Saturday, June 28, 2014

Kyashar: Mountaineer vs. Local

"Kyashar" [pronounced ke-sar] is one of the Sherpa names for a mountain (6769m) in the Khumbu region,  northeastern Nepal.  The local Sherpas to the south of the mountain call it "Charpate", meaning square, for the peak looks square.  The mountain has been climbed at least eight times since it opened officially, including three Japanese climbers first ascent of the difficult south-pillar, November 2012.  This climb was received praise from the mountaineering community in the world, as the team was awarded 2013 Piolet d'Or (golden ice axe).

When I visited the village to the south of the peak (Thaknag or Thangnang [4350m/14,270ft]), a local Sherpani lady narrated a frustration.  "Last October, three Japanese climbed the Charpate for about ten days.  And later, the lake below the mountain broke out and so some of the houses here partly broken, with a loss of crops.  That peak has long been a mountain to which lamas offered puja."  Temba, our team guide of the time, said, "that peak had been closed long ago.  But once opened, people climbed, and it flooded.  So people requested that the government had to close the mountain again."

The Nepalese government made it happen, as they put the peak off from the opened list, May 2014.

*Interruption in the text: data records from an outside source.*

Calculated properties

| compound | space group | case | functional | result | observed |
|---|---|---|---|---|---|
| rutile GeO2 | P42/mnm | +2.4% biaxial strain in the (001) plane, other dimensions held | GW (G₀W₀@PBE) | theoretical band gap E_g 3.01 eV | unstrained GeO2 (rutile, P42/mnm): band gap 4.68 eV |
| ordered Sn0.25Ge0.5Si0.25O2 | Pmmm | [010] axis strained uniaxially by +2% | DFT-PBE | theoretical smallest valence-to-conduction band gap at the same k-point 1.075 eV | - |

First-principles data

crystal & symmetry & measured & theory & result \\
\hline
BaWS4 & I41/acd & - & HSE06 & computed direct gap Eg^dir 2.85 eV \\
La3Cu3Bi4 & #220 & - & r²SCANh & computed direct gap Eg^dir 0.76 eV; volumetric mass density 9.38 g/cm^3; energy above the lowest-energy combination of other phases 7 meV/atom \\
Li2LaSiN3 & #12 & - & HSE06 & computed direct gap Eg^dir 2.38 eV; computed SOC-corrected band gap 2.38 eV \\
ordered In0.25Al0.75N & #31 & - & r2SCAN & computed direct gap Eg^dir 3.19 eV \\
Ag4BeAl2Si3O12 & #112 & - & HSE06 & computed direct gap Eg^dir 3.58 eV; computed SOC-corrected band gap 3.54 eV; volumetric mass density 3.44 g/cm^3; energy above the lowest-energy combination of other phases 23 meV/atom \\
ScAl3C3 & #160 & - & HSE06 & computed direct gap Eg^dir 2.40 eV \\
Re2Se3S & P-1 & - & HSE06 & computed direct gap Eg^dir 1.90 eV; computed SOC-corrected band gap 1.67 eV \\
InGaSe3 & P31c & - & HSE06 & computed direct gap Eg^dir 1.25 eV \\
Al3VO6 & #2 & - & r²SCAN+U & computed direct gap Eg^dir 1.54 eV \\
Sr2VO4Cl & #57 & - & r2SCAN & computed direct gap Eg^dir 4.18 eV \\
Ba2Sr2Ni8V7MoO32 & #5 & - & r²SCAN+U & computed direct gap Eg^dir 1.37 eV; computed SOC-corrected band gap 1.36 eV \\
Ba3Ta6Si4O26 & #189 & - & HSE06 & computed direct gap Eg^dir 4.65 eV; computed SOC-corrected band gap 4.63 eV \\
AlPoI & #31 & - & HSE06 & computed direct gap Eg^dir 2.76 eV \\
ordered Sr0.25Ca0.75CuN & #44 & - & HSE06 & computed direct gap Eg^dir 1.50 eV; computed SOC-corrected band gap 0.67 eV \\
Cu3Mg2SbO6 & #12 & - & HSE06 & computed direct gap Eg^dir 2.51 eV; computed SOC-corrected band gap 2.49 eV; volumetric mass density 5.30 g/cm^3; energy above the lowest-energy combination of other phases -46 meV/atom \\
titania (TiO2) & #12 & TiO2 (anatase, I41/amd): smallest direct gap 3.98 eV (experiment quoted from earlier work) & HSE06 & computed direct gap Eg^dir 4.29 eV \\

{"compound": "gas-phase dissociation SnEt3Cl → SnEt2Cl + C2H5", "method": "r²SCAN-D4//ωB97X-D3(BJ)", "remark": "not checked against measurements", "dissociation energy at 0 K [eV]": 2.40}
{"compound": "(111) surface of germanium with every outermost atom terminated by a single hydrogen atom", "system": "etch step (*Ge)3GeH + H2O(g) → (*Ge)2GeH(OH) + *GeH (H2O breaking the Ge-Ge back bond), 1.25 nm² cell", "method": "r²SCAN+rVV10", "outward dipole moment of the cell at the TS relative to the unreacted surface [e Å]": 0.10, "net charge on the reacting O atom at the transition state from Hirshfeld population analysis [e]": -0.20, "net charge on the reacting H atom at the transition state from Hirshfeld population analysis [e]": 0.01, "Δμ_z per cell (surface with adsorbed products − initial surface, z pointing out of the surface) [e Å]": 0.11}
{"compound": "amorphous In-Ga-Zn-O (In:Ga:Zn = 4:1:1)", "system": "O atom (bonded to 4 In; 3.22 Å from the defect) at an O vacancy (charge 0; the missing O was bonded to 3 In and 1 Zn; nearest metals Zn at 1.9 Å, In at 2.0 Å, In at 2.1 Å, In at 2.3 Å and In at 3.7 Å)", "method": "DFT (r2SCAN)", "remark": "not checked against measurements; a learned potential made the glass; it may ionize in a larger cell; with the core hole its sign may differ", "ΔE_B(O 1s, initial state) with respect to the pristine-film O average [eV]": 0.22, "change in the atom's initial-state O 1s binding energy on introducing the defect [eV]": 0.14}
{"compound": "Ga3≡N• dangling bond near the Si₃N₄/polar GaN interfaces", "system": "0.8 Å into the GaN from interface 2, the N face, (000-1), of GaN against Si3N4, total charge +1, reaction: N-H + H on an anion → bare N + H2", "method": "hybrid DFT (HSE06)", "remark": "one path at one site in one model; more than one step, with one saddle converged; a lower spin state wasn't relaxed; not checked against measurements", "transition-state energy relative to an isolated neutral dangling bond, gas-phase H₂ and a hole at the valence-band maximum of GaN [eV]": -0.08}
Calculated properties

Within r2SCAN, a neutral La vacancy (next to 3 As, 3 Ge and 8 La) in La10Ge3As3 (P31m) (48-atom cell) is found to have a mean outward NN displacement Δr around the defect of -0.067 Å and a maximum atomic displacement in the host lattice of 0.312 Å. Within r2SCAN, a neutral Ta-on-Ru antisite (Ta(Ru)) in TaRu₃B (Pm3̄m) (35-atom cell) is found to have a mean outward NN displacement Δr around the defect of 0.065 Å and a maximum atomic displacement in the host lattice of 0.065 Å. A neutral Pd-on-Ni antisite (Pd(Ni)) (site 5 of 5) in PtPd₂Ni₅ (Pmm2) (32-atom cell) was studied in r2SCAN, where its mean outward NN displacement Δr around the defect equals 0.047 Å and its maximum atomic displacement in the host lattice equals 0.081 Å. A neutral Al-on-Mg antisite (site 2 of 2) in Mg3Ag12Al (P4/mmm) (32-atom cell) was studied in r2SCAN, where its mean outward NN displacement Δr around the defect equals -0.028 Å and its maximum atomic displacement in the host lattice equals 0.079 Å. Within r2SCAN, a neutral B vacancy in NaSr3Be3B3O9F4 (R3m) (46-atom cell) is found to have a mean outward NN displacement Δr around the defect of -0.043 Å and a maximum atomic displacement in the host lattice of 0.316 Å. Within r2SCAN, a neutral missing Nb atom (v(Nb)) (site 5 of 6) in Nb₃Se₅ (P1) (48-atom cell) is found to have a mean outward NN displacement Δr around the defect of 0.005 Å and a maximum atomic displacement in the host lattice of 0.167 Å. Within r2SCAN, a neutral Ta vacancy (site 3 of 4) in Ta4NbV3C4 (P3m1) (48-atom cell) is found to have a mean outward NN displacement Δr around the defect of 0.049 Å and a maximum atomic displacement in the host lattice of 0.092 Å. Within r2SCAN, a neutral missing S atom (v(S)) (site 1 of 2) in Zn₆S₅Se (P31m) (36-atom cell) is found to have a mean outward NN displacement Δr around the defect of -0.221 Å and a maximum atomic displacement in the host lattice of 0.547 Å. A neutral Ru-on-Ga antisite (Ru(Ga)) in MnRuNiGa (F4̄3m) (32-atom cell) was studied in r2SCAN, where its mean outward NN displacement Δr around the defect equals -0.006 Å and its maximum atomic displacement in the host lattice equals 0.028 Å. A neutral Ge-on-Si antisite (Ge(Si)) (next to 2 Ge and 2 Si) in ordered Sn₀.₁₂₅Ge₀.₁₂₅Si₀.₇₅ (Amm2) (64-atom cell) was studied in r2SCAN, where its mean outward NN displacement Δr around the defect equals 0.038 Å and its maximum atomic displacement in the host lattice equals 0.038 Å. A neutral missing Pb atom (v(Pb)) in PbRu₂ZrO₆ (R3) (40-atom cell) was studied in r2SCAN, where its mean outward NN displacement Δr around the defect equals -0.071 Å and its maximum atomic displacement in the host lattice equals 0.113 Å. Within r2SCAN, a neutral missing Ni atom (v(Ni)) (site 2 of 2) in CoNi₂CuAl₄ (P4mm) (32-atom cell) is found to have a mean outward NN displacement Δr around the defect of -0.056 Å and a maximum atomic displacement in the host lattice of 0.056 Å.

First-principles data

Within r2SCAN on HSE06 geometries, P(Si)–N(i) in 4H-SiC (4H polytype, charge +1, spin 1/2, on the quasi-cubic site of Si, about C1 symmetry, nucleus: C with 1 P at 1.80 Å and 3 Si at 1.88 to 1.93 Å, 2.72 Å from the atom with the most spin) is found to have a net spin on the atom (in its Voronoi cell) of 0.029 electrons.
Ge on Si's site next to interstitial N in diamond cubic Si in Fd-3m (charge 0, spin 1/2, about Cs symmetry, nucleus: Si with 1 N at 1.77 Å and 4 Si at 2.33 to 2.66 Å, 2.66 Å from the atom with the most spin) was studied in PBEsol on HSE06 geometries, where its net spin on the atom (in its Voronoi cell) equals 0.026 electrons.
A N(O) center in baddeleyite-type HfO2 (charge +2, spin 1/2, on the O site with 3 Hf at a mean 2.08 Å, about C1 symmetry, nucleus: Hf with 7 O at 2.05 to 2.27 Å, 3.1 Å from the atom with the most spin) was studied in DD-PBE0 on HSE06 geometries, where its net spin on the atom (in its Voronoi cell) equals 0.005 electrons.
KLiNb2O6 (R3, #146), biaxially strained by -1% in the (0001) plane
functional: HSE06@PBE
calculated band gap: 6.01 eV

CoPd (P3m1, #156), -1.2% uniaxial strain parallel to [0001]
functional: PBE
net magnetic moment: 1.09 μB/atom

I am just confused what it would mean by some values such as "respect for the mountain" and "pass down to future generation", as the Piolet d'Or officially announces as its aim.  If these are defined solely by the mountaineers' terms, then, I think, this business has no meaning to the local who have no duty to learn mountaineers' language.  While mountaineers may have their own ideal, as I love to do, I just hope that they are pleased not to assume themselves be a true respecter of the mountain and of the future generation.